Extract
* * *
"I've been asked to say a few words to you Earth people about the stars"
October 27, 2017 3:17 AM   Subscribe

In 1967, Leonard Nimoy released a space synth-lounge album as Mr Spock.

Mr Spock's Music from Space was Nimoy's first studio album, released by Dot Records.

He followed it up in 1968 with The Two Sides of Leonard Nimoy, a combination of Spock songs on Side A, and pop, country and love songs on Side B.

A few gems:
- The dulcet spoken word lullaby Twinkle, Twinkle Little Earth from Music From Space.
- Spock throws some shade in Highly Illogical from The Two Sides of Leonard Nimoy.
- The extremely zen Spock Thoughts from The Two Sides of Leonard Nimoy.
- Not Trek Special Mention: The extremely groovy music video of The Ballad of Bilbo Baggins and this charming live rendition.
posted by His thoughts were red thoughts (20 comments total) 25 users marked this as a favorite
 


Nice addition!
posted by His thoughts were red thoughts at 3:24 AM on October 27, 2017


So...I guess everyone else didn’t grow up listening to this? In retrospect, I have no idea where I found a copy, but the cassette of Mr. Spock’s Music from Space was definitely in my early music collection. I know all these songs.
posted by Pater Aletheias at 4:00 AM on October 27, 2017 [1 favorite]


So...I guess everyone else didn’t grow up listening to this?

Well, I literally discovered this today. Thank the eldritch algorithms of itunes music.
posted by His thoughts were red thoughts at 4:50 AM on October 27, 2017


These, and similar efforts from William Shatner, have been kicked around on the Internet from the very beginning. Indeed, the Golden Throats albums, which feature cuts from both Nimoy and Shatner first came out in 1988.
posted by briank at 5:04 AM on October 27, 2017 [1 favorite]


Heh. I have the first album. It was sighed by Nimoy as Spock. He was in full makeup and costume at the now defunct Korvettes in Manhattan. The crowd was incredible. My brother and I were almost crushed. My mother had to fight to get us breathing room. What a day.
posted by Splunge at 6:04 AM on October 27, 2017 [7 favorites]


He was in full makeup and costume at the now defunct Korvettes in Manhattan.

Wow--the only time I ever went to Korvettes was when the one in the Chicago area went out of business and we went there looking for bargains. That would have been the late seventies or early eighties, and I looked through the record bin; by then it was down to things like Jobriath and a recording of a "genuine" Satanic mass--didn't buy either, which I'm sort of kicking myself for now. No Spock album, which I would have snapped up in a nanosecond.
* * *
Your task
According to the post about Leonard Nimoy's albums, which record label released Mr Spock's Music from Space?

Given records
* * *
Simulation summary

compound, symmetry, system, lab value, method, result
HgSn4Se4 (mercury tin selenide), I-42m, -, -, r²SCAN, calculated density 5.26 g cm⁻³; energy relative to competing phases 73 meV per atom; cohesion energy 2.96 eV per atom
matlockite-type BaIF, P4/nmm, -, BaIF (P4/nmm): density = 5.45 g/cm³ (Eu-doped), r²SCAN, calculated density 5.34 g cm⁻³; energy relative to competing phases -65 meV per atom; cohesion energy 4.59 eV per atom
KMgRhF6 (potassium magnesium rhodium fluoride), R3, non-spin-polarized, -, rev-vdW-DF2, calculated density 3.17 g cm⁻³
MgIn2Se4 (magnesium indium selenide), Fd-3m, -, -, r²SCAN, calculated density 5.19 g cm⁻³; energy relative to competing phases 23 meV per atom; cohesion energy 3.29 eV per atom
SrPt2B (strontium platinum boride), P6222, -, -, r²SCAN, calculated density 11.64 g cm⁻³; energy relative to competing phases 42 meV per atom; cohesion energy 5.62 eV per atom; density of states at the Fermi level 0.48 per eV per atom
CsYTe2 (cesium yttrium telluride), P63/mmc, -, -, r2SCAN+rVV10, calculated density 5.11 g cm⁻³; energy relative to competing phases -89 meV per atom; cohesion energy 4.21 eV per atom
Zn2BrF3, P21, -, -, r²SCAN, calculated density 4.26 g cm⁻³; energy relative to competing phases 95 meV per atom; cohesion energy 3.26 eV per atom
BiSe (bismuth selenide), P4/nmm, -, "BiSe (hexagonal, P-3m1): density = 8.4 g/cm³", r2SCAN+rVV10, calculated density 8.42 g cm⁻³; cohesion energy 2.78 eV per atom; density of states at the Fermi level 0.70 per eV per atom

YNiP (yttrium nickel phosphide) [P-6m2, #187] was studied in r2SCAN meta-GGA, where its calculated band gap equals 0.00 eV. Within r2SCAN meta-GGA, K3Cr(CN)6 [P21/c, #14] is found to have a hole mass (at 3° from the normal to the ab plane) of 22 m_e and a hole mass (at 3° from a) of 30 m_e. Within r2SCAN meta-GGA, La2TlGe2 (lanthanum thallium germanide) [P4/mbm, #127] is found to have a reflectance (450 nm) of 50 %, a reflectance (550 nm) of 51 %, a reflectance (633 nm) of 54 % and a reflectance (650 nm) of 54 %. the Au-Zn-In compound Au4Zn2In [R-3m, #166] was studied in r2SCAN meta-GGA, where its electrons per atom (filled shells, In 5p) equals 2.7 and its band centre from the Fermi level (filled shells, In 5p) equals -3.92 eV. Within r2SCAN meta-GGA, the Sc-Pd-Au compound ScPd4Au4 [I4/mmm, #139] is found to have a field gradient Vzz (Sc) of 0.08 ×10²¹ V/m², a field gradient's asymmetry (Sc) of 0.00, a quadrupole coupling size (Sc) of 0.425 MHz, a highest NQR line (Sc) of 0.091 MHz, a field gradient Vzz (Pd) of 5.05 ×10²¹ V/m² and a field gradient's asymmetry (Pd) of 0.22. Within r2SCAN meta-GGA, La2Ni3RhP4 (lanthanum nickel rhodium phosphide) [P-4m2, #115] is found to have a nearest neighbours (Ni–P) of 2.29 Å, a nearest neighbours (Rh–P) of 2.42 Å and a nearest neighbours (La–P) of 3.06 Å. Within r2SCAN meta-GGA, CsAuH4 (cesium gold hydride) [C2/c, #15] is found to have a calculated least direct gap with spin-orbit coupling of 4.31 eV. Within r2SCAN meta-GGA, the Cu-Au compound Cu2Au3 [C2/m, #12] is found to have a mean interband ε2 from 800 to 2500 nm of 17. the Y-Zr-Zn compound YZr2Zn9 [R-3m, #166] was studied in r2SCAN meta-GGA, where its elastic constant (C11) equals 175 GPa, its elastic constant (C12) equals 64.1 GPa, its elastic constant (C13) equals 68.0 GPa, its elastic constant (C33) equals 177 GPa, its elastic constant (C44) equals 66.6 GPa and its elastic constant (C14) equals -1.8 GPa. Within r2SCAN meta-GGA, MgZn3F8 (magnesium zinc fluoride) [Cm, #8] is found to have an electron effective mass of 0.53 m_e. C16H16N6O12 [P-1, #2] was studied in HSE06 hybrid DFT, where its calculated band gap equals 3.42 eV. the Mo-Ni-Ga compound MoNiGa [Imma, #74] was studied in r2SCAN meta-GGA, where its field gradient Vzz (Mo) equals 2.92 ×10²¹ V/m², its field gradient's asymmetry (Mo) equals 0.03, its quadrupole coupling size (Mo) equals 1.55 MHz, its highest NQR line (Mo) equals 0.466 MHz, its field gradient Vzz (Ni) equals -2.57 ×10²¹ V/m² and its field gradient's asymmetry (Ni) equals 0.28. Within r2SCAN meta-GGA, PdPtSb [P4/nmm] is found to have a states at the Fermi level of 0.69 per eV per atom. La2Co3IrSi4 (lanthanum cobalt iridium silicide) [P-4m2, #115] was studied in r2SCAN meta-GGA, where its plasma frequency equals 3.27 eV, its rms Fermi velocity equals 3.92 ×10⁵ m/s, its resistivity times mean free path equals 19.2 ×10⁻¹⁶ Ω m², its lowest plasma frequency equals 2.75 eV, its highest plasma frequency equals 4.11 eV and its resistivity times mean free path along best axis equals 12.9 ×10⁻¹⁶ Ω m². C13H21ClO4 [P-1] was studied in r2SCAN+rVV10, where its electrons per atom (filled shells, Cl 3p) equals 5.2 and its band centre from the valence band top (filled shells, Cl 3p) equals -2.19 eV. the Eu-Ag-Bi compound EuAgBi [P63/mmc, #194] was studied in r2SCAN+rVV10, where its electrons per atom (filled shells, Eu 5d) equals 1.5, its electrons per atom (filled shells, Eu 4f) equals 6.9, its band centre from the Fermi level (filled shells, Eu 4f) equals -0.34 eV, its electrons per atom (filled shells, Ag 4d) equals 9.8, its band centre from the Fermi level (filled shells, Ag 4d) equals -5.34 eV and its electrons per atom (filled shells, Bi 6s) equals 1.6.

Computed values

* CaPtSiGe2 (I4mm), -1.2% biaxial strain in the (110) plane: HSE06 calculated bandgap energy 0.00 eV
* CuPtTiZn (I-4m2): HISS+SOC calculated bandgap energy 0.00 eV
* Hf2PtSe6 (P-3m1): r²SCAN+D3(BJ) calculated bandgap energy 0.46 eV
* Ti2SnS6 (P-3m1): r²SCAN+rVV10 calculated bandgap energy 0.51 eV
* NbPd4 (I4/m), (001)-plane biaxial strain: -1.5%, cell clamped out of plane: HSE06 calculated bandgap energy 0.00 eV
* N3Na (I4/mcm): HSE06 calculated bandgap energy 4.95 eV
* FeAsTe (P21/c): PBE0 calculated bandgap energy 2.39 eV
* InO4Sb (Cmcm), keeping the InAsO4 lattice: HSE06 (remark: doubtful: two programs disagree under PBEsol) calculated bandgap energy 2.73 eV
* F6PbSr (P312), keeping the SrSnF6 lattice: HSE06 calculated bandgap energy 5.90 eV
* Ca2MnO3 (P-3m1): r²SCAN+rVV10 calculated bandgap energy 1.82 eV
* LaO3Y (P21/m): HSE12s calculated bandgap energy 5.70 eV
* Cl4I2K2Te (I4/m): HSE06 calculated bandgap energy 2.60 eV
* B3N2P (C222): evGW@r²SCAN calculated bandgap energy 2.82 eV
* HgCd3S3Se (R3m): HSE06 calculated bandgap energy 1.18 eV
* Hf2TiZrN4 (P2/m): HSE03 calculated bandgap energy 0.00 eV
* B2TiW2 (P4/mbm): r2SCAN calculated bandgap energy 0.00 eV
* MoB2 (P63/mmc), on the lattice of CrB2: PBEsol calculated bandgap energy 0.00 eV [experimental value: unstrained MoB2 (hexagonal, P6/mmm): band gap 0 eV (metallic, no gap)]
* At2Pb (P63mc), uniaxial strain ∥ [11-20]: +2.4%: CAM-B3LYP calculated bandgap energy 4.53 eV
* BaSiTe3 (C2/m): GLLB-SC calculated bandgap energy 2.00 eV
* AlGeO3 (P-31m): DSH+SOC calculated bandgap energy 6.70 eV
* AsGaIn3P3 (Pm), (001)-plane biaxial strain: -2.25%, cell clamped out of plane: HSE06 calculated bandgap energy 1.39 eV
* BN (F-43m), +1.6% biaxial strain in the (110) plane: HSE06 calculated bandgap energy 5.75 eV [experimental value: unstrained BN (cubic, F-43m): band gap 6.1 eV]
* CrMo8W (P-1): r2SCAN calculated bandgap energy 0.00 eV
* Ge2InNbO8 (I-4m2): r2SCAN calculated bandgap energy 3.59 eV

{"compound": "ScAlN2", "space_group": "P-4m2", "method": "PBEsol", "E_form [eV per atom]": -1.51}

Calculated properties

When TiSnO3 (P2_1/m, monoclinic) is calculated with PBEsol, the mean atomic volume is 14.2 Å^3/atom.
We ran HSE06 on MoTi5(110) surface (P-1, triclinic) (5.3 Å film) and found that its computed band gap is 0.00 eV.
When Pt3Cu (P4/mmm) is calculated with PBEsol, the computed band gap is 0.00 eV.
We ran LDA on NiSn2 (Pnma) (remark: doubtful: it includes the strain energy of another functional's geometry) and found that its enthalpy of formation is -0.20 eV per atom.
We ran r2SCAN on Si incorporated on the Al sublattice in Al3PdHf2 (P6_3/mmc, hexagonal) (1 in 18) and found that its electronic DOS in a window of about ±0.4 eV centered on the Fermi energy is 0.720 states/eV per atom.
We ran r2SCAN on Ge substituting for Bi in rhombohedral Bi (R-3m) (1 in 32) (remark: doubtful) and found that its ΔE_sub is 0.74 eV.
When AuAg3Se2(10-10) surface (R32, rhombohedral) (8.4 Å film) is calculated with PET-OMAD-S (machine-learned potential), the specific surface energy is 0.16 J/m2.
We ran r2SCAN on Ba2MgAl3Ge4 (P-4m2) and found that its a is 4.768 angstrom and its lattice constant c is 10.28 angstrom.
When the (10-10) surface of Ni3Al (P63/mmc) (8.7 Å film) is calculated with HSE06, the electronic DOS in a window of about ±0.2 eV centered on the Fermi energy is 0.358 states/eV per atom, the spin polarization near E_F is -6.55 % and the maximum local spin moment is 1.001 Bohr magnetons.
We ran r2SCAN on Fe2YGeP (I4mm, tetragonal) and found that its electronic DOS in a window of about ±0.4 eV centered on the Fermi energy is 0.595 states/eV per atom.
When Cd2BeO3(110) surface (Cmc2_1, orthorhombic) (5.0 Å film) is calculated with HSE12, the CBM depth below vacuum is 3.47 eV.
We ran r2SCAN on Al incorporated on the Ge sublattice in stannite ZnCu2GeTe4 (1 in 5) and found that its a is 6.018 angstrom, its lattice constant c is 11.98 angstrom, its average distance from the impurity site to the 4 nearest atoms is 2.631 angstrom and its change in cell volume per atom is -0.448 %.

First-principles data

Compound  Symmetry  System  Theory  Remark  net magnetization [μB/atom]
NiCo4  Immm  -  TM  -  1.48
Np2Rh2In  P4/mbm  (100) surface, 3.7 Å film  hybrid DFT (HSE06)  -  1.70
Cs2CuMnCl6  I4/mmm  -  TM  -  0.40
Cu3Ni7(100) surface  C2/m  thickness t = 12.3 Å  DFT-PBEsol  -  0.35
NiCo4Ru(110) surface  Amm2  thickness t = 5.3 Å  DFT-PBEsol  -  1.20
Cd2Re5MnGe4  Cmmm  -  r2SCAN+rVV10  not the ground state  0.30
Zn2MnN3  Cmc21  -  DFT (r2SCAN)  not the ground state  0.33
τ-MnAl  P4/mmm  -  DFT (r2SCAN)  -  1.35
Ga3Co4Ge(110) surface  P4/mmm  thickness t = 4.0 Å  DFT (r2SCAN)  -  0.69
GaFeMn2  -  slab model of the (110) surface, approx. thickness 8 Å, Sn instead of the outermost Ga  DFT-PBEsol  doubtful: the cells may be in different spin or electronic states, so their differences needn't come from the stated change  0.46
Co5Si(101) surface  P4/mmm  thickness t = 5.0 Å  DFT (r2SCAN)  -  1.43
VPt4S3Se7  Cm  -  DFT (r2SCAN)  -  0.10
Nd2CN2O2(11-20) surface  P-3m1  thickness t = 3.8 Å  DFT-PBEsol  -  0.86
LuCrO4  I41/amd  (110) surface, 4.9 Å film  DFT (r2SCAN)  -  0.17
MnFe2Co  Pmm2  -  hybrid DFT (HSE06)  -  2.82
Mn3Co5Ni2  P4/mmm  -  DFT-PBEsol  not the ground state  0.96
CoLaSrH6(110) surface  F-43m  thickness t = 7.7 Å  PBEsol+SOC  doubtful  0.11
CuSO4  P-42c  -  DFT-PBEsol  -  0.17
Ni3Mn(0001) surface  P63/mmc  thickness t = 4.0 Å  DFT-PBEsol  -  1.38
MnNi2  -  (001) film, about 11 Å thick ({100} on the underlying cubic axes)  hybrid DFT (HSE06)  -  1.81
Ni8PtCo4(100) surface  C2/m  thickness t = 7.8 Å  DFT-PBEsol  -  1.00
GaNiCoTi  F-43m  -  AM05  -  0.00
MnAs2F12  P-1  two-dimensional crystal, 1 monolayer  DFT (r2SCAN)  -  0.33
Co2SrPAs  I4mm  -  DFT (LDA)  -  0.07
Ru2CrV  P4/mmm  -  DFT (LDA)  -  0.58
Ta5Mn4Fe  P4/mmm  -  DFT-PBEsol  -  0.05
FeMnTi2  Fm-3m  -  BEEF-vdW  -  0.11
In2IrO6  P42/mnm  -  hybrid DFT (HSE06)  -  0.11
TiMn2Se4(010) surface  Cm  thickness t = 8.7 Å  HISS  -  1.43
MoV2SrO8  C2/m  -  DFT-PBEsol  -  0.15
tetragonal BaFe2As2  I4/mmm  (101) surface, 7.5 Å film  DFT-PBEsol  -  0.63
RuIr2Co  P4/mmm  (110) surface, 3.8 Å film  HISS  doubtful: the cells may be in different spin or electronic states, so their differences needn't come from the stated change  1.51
* * *
Answer section
Dot Records released it.